On Monday, 9 September 2013 at 09:31:59 UTC, Joseph Rushton
Wakeling wrote:
On 09/09/13 10:29, Russel Winder wrote:
It also appears that Microsoft are beginning to think the
whole CLR
thing is on it's last legs.
The whole "all non-Windows users have to hate C#" thing has
some basis
in fact but also had a lot of FUD associated with it. The
"Mono hatred"
stemmed from that. So will Microsoft go after Mono with patent
suits if
they are not themselves using C# and CLR? They possibly might
as an
income stream, but it is unlikely to be profitable and so may
be not.
I think the Mono hatred/fear stemmed from a particular time in
Linux history which involved a combination of Novell's role as
a major driver of Mono in GNOME, Microsoft's very aggressive
patent posturing (although no actual lawsuits), and the close
relationship between Novell and Microsoft that culminated in
their patent agreement.
I don't think Microsoft would ever bother suing over Mono
patents just for money -- the concern was always that Novell's
pushing of Mono was a Trojan Horse that would enable Microsoft
to take down the wider Linux community and Novell to clean up
on the business Linux side.
Without solid support from Microsoft the C#F#/CLR culture is
unlikely to
remain strong, despite the serious success F# has had in
making people
interested in CLR. And C# is not a bad language, in many ways
much
better than Java. But Java has staying power in ways C#/F# do
not.
First-mover advantage, cross-platform for longer, less patent
fear ...
I gave Mono-D a whirl, but as I don't do any C# or F#, it has
brought in
a huge amount of dependencies. My problem is I do not
understand how the
"Solution" system is the same or different to everyone else's
"Project"
system. I guess I do not have much enthusiasm to find out as I
can just
use Emacs.
Yes, the number of dependencies is very, very annoying if you
don't want to work with C#/F#.
GNOME vs. Qt may be religious to certain parties, but most
people choose
either GNOME or KDE for the desktop and then load the other
widget set
as well. I use GNOME but I have a many Qt-based things on here
and
indeed develop PySide and PyQt5 based systems since GNOME is a
non-starter on Windows and OS X. Pragmatism is the order of
the day here
not religious fervour.
Yes, GNOME vs. KDE is the issue, not GTK vs Qt. Installing a
specifically GNOME or KDE app will pull in a ton of
dependencies from the other desktop, installing a purely Qt- or
GTK-based app is much less heavy (it's almost unavoidable I'd
say to have both Qt- and GTK-based code on your system).
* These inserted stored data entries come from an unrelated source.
formula, symmetry, functional, result
LaZn2Al, Amm2, r2SCAN, N(EF) 0.30 per eV per atom
La2CuPtO6, C2/m, r2SCAN shifted to the HSE06 gap, long-wavelength refractive index 2.41; optical dielectric constant 5.80; 589 nm refractive index 2.55; zero-frequency electronic birefringence Δn(0) 0.169; 589 nm birefringence 0.249; Abbe value 10
Ni8Al2As, Immm, r2SCAN, hyperbolic bandwidth 0.00 eV; absorptive part ε2 of the interband dielectric function averaged from 800 to 2500 nm 43
Sr5Ga2As, I4/mcm, r2SCAN, absolute value of the nuclear quadrupole coupling constant of arsenic 18.6 MHz; highest ν_NQR(As) 9.28 MHz
LaIn2Ge, P4/mmm, r2SCAN, hyperbolic bandwidth 0.00 eV; absorptive part ε2 of the interband dielectric function averaged from 800 to 2500 nm 45
Ni3Ir, Pnma, r2SCAN, DOS at the Fermi level (SOC included) 1.02 per eV per atom; E_coh (SOC) 5.02 eV atom⁻¹
KMgPO4, P21/c, r2SCAN shifted to the HSE06 gap, direct absorption edge (α = 1 μm⁻¹) 7.73 eV; calculated absorption onset relative to the band gap 1.23 eV; direct absorption edge (α = 10 μm⁻¹) 8.35 eV; direct contribution to the absorption coefficient at 589 nm 0.00 per μm; maximum theoretical PV efficiency for a 0.5-micrometer-thick absorber (direct absorption only) 0.0 %
AgScSnSe3, Pnma, r2SCAN+rVV10, effective hole mass along the crystallographic c axis 0.85 mₑ; effective mass of holes in the a direction 0.86 mₑ; effective mass of holes in the b direction 2.1 mₑ
Sr3Au4Zn4, Immm, r2SCAN, atomic volume 23.4 A^3/atom
BaMgPtAl, R3m, r2SCAN, real part ε1 of the complex permittivity for 633 nm light -8.3; imaginary dielectric function ε2(633 nm) 10
K3IrCl7, Cm, r2SCAN+rVV10 shifted to the HSE06 gap, long-wavelength refractive index 2.04; optical dielectric constant 4.16; 589 nm refractive index 2.13; zero-frequency electronic birefringence Δn(0) 0.232; 589 nm birefringence 1.133; direct absorption edge (α = 1 μm⁻¹) 1.38 eV
LiGdCu2F8, I222, r2SCAN shifted to the HSE06 gap, long-wavelength refractive index 1.51; optical dielectric constant 2.29; 589 nm refractive index 1.52; zero-frequency electronic birefringence Δn(0) 0.028; 589 nm birefringence 0.029; Abbe value 81
Rb3(B12H12)Br, R-3m, r2SCAN, energy above the convex hull 0.0 meV atom⁻¹; cohesive energy (E_coh) 4.31 eV atom⁻¹; mass per unit volume 2.33 g cm⁻³
LaIBr2, Cmcm, r2SCAN+rVV10 shifted to the HSE06 gap, refractive index at 589 nm for light polarized along a 2.34; refractive index n along [010] at λ = 589 nm 2.27; real part of the refractive index for E ∥ c at 589 nm 2.23
BaZn2O3, Immm, r2SCAN, bulk modulus B 128 GPa
PmScS3, Pnma, r2SCAN, energy separation ΔE to the next valence band 0.06 eV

DFT results

Crystal; Symmetry; System; Theory; Density of states within about 0.4 eV of the Fermi energy [states/eV per atom]
Ni₄PdPt₃Si₈; Pm; P = 5 GPa; RPBE; 0.274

Ca3ZrPd4 in P4/mmm / GGA-PBEsol / mean density of states in a window of roughly ±0.2 eV centred on E_F: 0.445 states/eV per atom
V2Ru3Ge2 in R3m, (11-20) surface plane, 6.2 Å thin film / r²SCAN / ⟨d_NN⟩: 2.465 Å / film thickness measured between the outermost atomic centers: 4.544 Å / minimum nearest-neighbour distance: 2.410 Å
NaLi2LaP2 in P-3m1 / GGA-PBEsol (remark: without LO-TO splitting) / top zone-centre optical mode: 402 cm^-1
RbTlAu2I4 in I222, (001) surface plane, 13.0 Å thin film / HSE / ⟨d_NN⟩: 2.837 Å / film thickness measured between the outermost atomic centers: 12.77 Å / minimum nearest-neighbour distance: 2.576 Å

DFT results

Task: estimate the r²SCAN result for a Si-for-Al substitution (Si_Al) in Ag4Zn2Al (Cmmm, no. 65) (substituted fraction x = 1/4) (remark: doubtful).
Answer: substitution energy 0.7 eV

Q: What does r²SCAN give for an Yb-for-Ca substitution (Yb_Ca) (site 1 of 2) in Ca2InGaN2 (P4mm, no. 99) (substituted fraction x = 1/8) (remark: doubtful: a missing or small moment may come from starting with too little spin, or none)?
A: The substitution energy is -0.7 eV.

First-principles data

hexagonal KSn₂AsBr₂ [P6̄m2] was studied in HSE06, where its theoretical band gap equals 0.00 eV.
CoNi3Si8 [Cmmm] (+1% uniaxial strain along [001]) was studied in CHGNet 0.3.0 (machine-learned potential), where its energy relative to the unstrained cell equals 0.216 meV/atom and its uniaxial stress, positive in tension equals 0.067 GPa.
Within PBE, L12 Mg₃Sn is found to have a density of 3.520 g/cm³, a mean distance to the nearest neighbour of 3.174 Å, a lattice constant a of 4.488 Å and a mean distance from the Mg site to its 12 nearest neighbours of 3.174 Å. As measured, Mg3Sn (Pm-3m) has a = 4.53 Å (nanostructure, aberration-corrected STEM).
ZrTiCu2 [Cm] (-0.5% uniaxial strain along [001]) was studied in PBEsol, where its longest distance from Ti to its first shell of neighbours equals 3.191 Å and its mean transverse strain equals 0.240 %.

SnTe2 (tin ditelluride) [Pa-3, cubic], (110) face, 10.6 Å thick layer
functional: LDA
ionization potential: 4.4 eV

Ge6SnSe8 [R-3, rhombohedral], atomically thin sheet, 2 ML
functional: r²SCAN+rVV10
electron band mass: 0.48 m0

DFT results

Task: estimate the DD-RSH-CAM result for monoclinic Mg8SbP3N12 in No. 8 (atoms: as cut).
Answer: calculated band gap energy Eg from DD-RSH-CAM 4.83 eV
{"formula": "reaction 2 Al(CH3)3(g) + MoO2F2(g) → Mo(s) + 2 AlF(g) + 2 CO(g) + 3 H2(g) + 4 CH3(g)", "xc": "RPBE//rev-vdW-DF2", "remark": "this method missed its lab check, putting depositions too far uphill", "reaction energy without zero-point or thermal corrections [eV]": 11.55, "thermodynamic driving force as ΔG of reaction at 200 °C, each gas at 1 bar [eV]": 5.63, "thermodynamic driving force as ΔG of reaction at 300 °C, each gas at 1 bar [eV]": 4.60, "thermodynamic driving force as ΔG of reaction at 400 °C, each gas at 1 bar [eV]": 3.57}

First-principles data

Calculations on a substitutional Ge dopant (Ge_Al) in hexagonal close-packed Al (1.39% Ge substitution) with r2SCAN+D3(BJ)-ATM (remark: doubtful) yield a N(E) within ~0.4 eV of EF of 0.456 states/eV per atom. Calculations on an Ag-for-Bi substitution (Ag_Bi) (next to 6 Cu) in Bi2Sn4Cu5Au (P3m1) (substituted fraction x = 1/6) with PBEsol yield a N(E) within ~0.4 eV of EF of 0.353 states/eV per atom. Calculations on AlHfC2 (P4/mmm) with SCAN+rVV10 yield a N(E) within ~0.4 eV of EF of 0.514 states/eV per atom. With r2SCAN, we obtain for AgCo3 (P-6m2) a N(E) within ~0.4 eV of EF of 0.787 states/eV per atom, a spin polarisation in the vicinity of the Fermi level of -68.65 % and a highest spin magnetic moment among all atomic sites of 1.973 μB. Calculations on HfCoGe2 (P4/nmm) with BLYP yield a N(E) within ~0.4 eV of EF of 0.614 states/eV per atom. Calculations on a neutral Mn-on-Ga antisite (Mn_Ga) in GaZnMn4C2 (P-6m2) (supercell size: 32 atoms) with r2SCAN yield a N(E) within ~0.4 eV of EF of 0.402 states/eV per atom, a spin polarisation in the vicinity of the Fermi level of -28.83 % and a total spin moment per cell of 43.55 μB. With r2SCAN, we obtain for ZnGeAs2 (Ama2) a N(E) within ~0.4 eV of EF of 0.086 states/eV per atom. With HSE06, we obtain for In5PdZr (P4/mmm) a N(E) within ~0.4 eV of EF of 0.389 states/eV per atom. Calculations on a Si-for-Al substitution (Si_Al) (site 2 of 3) in Al4Cu3PtLa2 (P-4m2) (substituted fraction x = 1/16) with r2SCAN+SOC yield a N(E) within ~0.4 eV of EF of 0.571 states/eV per atom. With rMS-RPBEl, we obtain for a Ru-for-Fe substitution (Ru_Fe) in FeNbSe2 (P21/c) (substituted fraction x = 1/8) a N(E) within ~0.4 eV of EF of 0.446 states/eV per atom, a spin polarisation in the vicinity of the Fermi level of -12.24 %, a total spin moment per cell of 14.26 μB and a highest spin magnetic moment among all atomic sites of 2.620 μB. With optB88-vdW, we obtain for a Sc-for-Ca substitution (Sc_Ca) (next to 4 Ca and 12 Pt) in InPt8Ca3 (Cm) (substituted fraction x = 1/9) a N(E) within ~0.4 eV of EF of 0.501 states/eV per atom. Calculations on a Ga-for-S substitution (Ga_S) (site 2 of 3) in V5S8 (C2/m) (3.12% Ga substitution) with r2SCAN (remark: doubtful) yield a N(E) within ~0.4 eV of EF of 0.509 states/eV per atom, a spin polarisation in the vicinity of the Fermi level of 23.39 %, a total spin moment per cell of 13.24 μB and a highest spin magnetic moment among all atomic sites of 1.798 μB. With optB88-vdW, we obtain for a Sb-for-Ta substitution (Sb_Ta) in WTaS3Se (Cm) (16.7% Sb substitution) a N(E) within ~0.4 eV of EF of 0.334 states/eV per atom. Calculations on a neutral vacancy on the Ni sublattice (V_Ni) (next to 3 Ag and 8 In) in In9Ag3Ni2Pd (P3m1) (supercell size: 45 atoms) with PBEsol yield a N(E) within ~0.4 eV of EF of 0.320 states/eV per atom. Calculations on a Co-for-Fe substitution (Co_Fe) in GaFe4Sc (F-43m) (substituted fraction x = 1/16) with r2SCAN yield a N(E) within ~0.4 eV of EF of 0.769 states/eV per atom, a spin polarisation in the vicinity of the Fermi level of -35.48 %, a total spin moment per cell of 34.55 μB and a highest spin magnetic moment among all atomic sites of 2.575 μB. With r2SCAN+D3(BJ)-ATM, we obtain for a S-for-Se substitution (S_Se) (next to 1 Ir and 2 Sn) in SnIrSe4 (C2/m) (substituted fraction x = 1/24) a N(E) within ~0.4 eV of EF of 0.583 states/eV per atom.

I found this out recently when trying to install kcachegrind,
which wanted to pull in a ton of stuff from the KDE desktop
that really didn't seem necessary. It does apparently include a
"qcachegrind" package that's purely Qt-based, but it's not
packaged separately for Debian or Ubuntu :-(
I think that now that Qt has escaped from
Microsoft^H^H^H^H^H^H^H^H^HNokia, it will return to being one
of the two
primary system for cross-platform GUI systems, wxWidgets being
the
other. Thus I think QtD (fot Qt4 and Qt5) should be seen as an
essential
component of the D milieu. wxD should also get some presence.
It is
great we have GtkD, but I cannot see it ever having any
cross-platform
traction.
I think that move is already happening and has been for some
time -- in fact I think the resurgence of Qt has been happening
ever since it was LGPL'd. My impression is that GTK/GNOME won
out historically because the Qt GPL/commercial dual licence
meant that there were licensing compatibility issues even for
free software, and that there was a single commercial
gatekeeper for proprietary software. That was an undesirable
situation to have for the core graphical toolkit of an
operating system, so GTK was preferred.
I completely agree that QtD should be a priority project -- I
think Qt's importance is only going to grow.
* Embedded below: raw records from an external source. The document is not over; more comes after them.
First-principles data

[HSE06] AsOCl (P21/c): calculated least direct gap = 3.65 eV, calculated band gap with spin-orbit coupling = 3.49 eV
[HSE06] orthorhombic Cs6Te2Se (Immm, orthorhombic): calculated least direct gap = 2.74 eV, calculated band gap with spin-orbit coupling = 2.49 eV, calculated least direct gap with spin-orbit coupling = 2.59 eV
| Crystal | Case | Theory | Remark | Result |
|---|---|---|---|---|
| CH2CH2CH2CH2CH2 ring adsorbed on Al/Sc-terminated Al3Sc(111) | - | detailed balance with unit sticking on rev-vdW-DF2 | this method missed its lab check on binding energies | log10(k_des/s⁻¹) at 200 °C 11.7; log10(k_des/s⁻¹) at 300 °C 12.4; log10(k_des/s⁻¹) at 400 °C 12.9 |
| (B, La)-codoped w-AlN with B on 12.5% and La on 12.5% of cation sites | relaxed lattice parameters and positions (zero stress), one Al36B6La6N48 SQS, no configurational averaging | LDA | - | static dielectric tensor component ε11 = ε22 at constant strain (3 ∥ c) 13.17; static k value along c at fixed strain 14.40 |
| one potassium atom on free-standing monolayer 1H-WSe2 with one tungsten vacancy | - | HSE06+rVV10 on r2SCAN+rVV10 geometries | not checked against measurements | crossing barrier from the upper face to the lower face, with the landed adatom as initial state 2.49 eV; penetration barrier from below, relative to the landing site 2.49 eV |
| amorphous Al2O3 with 7.2×10¹⁴ OH/cm² | reaction [C6H5N]H* + Mo(NtBu)2(NMe2)2 → [C6H5N]Mo(NtBu)2(NMe2)* + HNMe2 (Mo(NtBu)2(NMe2)2 = bis(tert-butylimido)bis(dimethylamido)molybdenum) at a full inhibitor layer of aniline (bound by aniline + OH* → C6H6N* + H2O; 4.5 per nm²), less one molecule per cell,, 1.11 nm² surface unit cell | optB88-vdW//r2SCAN+rVV10 | not checked against measurements; crowded by its periodic images; one patch of a glass that a learned potential made; the slab has a lower form | activation barrier relative to the adsorbed state 2.70 eV |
DFT results

According to r2SCAN, the V-W-Mo-Mn compound VWMoMn (F-43m) has a magnetization M of 0.13 μB per atom.
At the r2SCAN+rVV10 level, the francium hafnium telluride Fr4HfTe4 (I-42m) shows a first-neighbor distance r(Hf–Te) of 2.72 angstrom and a first-neighbor distance r(Fr–Te) of 3.92 angstrom.
According to r2SCAN+rVV10, the thallium scandium plutonium sulfide Tl2ScPuS4 (P2/m) has an absolute value of the spin moment μ_S at the Pu site (SOC included) of 4.49 Bohr magnetons.
According to r2SCAN+rVV10 shifted to the HSE06 gap, CsCu2BrCl2 (P21/m) has a n(0) of 1.86, a high-frequency relative permittivity of 3.46, a refractive index at 589 nm of 1.90, a static electronic birefringence of 0.041, a birefringence (λ = 589 nm) of 0.042 and an Abbe value of 30.
At the r2SCAN level, the Ti-Pd compound TiPd3 (P63/mmc) shows a ħω_p (intraband, unscreened) of 2.84 eV, a minimum unscreened plasma energy over polarizations of 2.71 eV, a lowest volume plasmon energy E_p of 9.50 eV, a solar absorptance α_s (opaque) of 38 %, a luminous transmittance T_lum for a 10 nm thin film of 11 % and a width of the hyperbolic frequency range of 0.00 eV.
At the r2SCAN level, the uranium manganese cobalt silicide U2MnCo3Si4 (P-4m2) shows a bulk resistivity times mean free path along the axis where the product is largest of 90.8 ×10⁻¹⁶ Ω m² and a transport spin polarisation of -3 %.
At the r2SCAN with spin–orbit coupling level, K2Mg(SO4)2·6H2O (P21/c) shows a spin splitting ΔE_VB of 0.00 meV, a spin-splitting parameter α of the valence band of 0.00 eV Å, a conduction-band spin splitting of 0.00 meV and a linear spin-splitting coefficient of the conduction band of 0.00 eV Å.
At the r2SCAN+U level, CaFe2O4 (Cmcm) shows a c-axis hole mass m_h,c of 2.0 m_e, a hole effective mass along the a axis of 2.1 m_e and a hole effective mass along the b axis of 4.9 m_e.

Perhaps this is a nice point to re-iterate my earlier plea for
consideration of Qt Creator as a potential cross-platform D
IDE? :-)
Personally I think that phobos contains some parts that are in Qt
base, so a wrapper isn't a perfect solution for D. It's certainly
the fastest way to extend the D framework and add a GUI library,
but Qt phylosophy doesn't match perfectly with D. Just take a
look to moc, in D it's possible and preferable to do without it.
That why we started DQuick to create a complete adaption of
QtQuick to D, this is much hard to do but DQuick has the
potential to be much more suitable for D.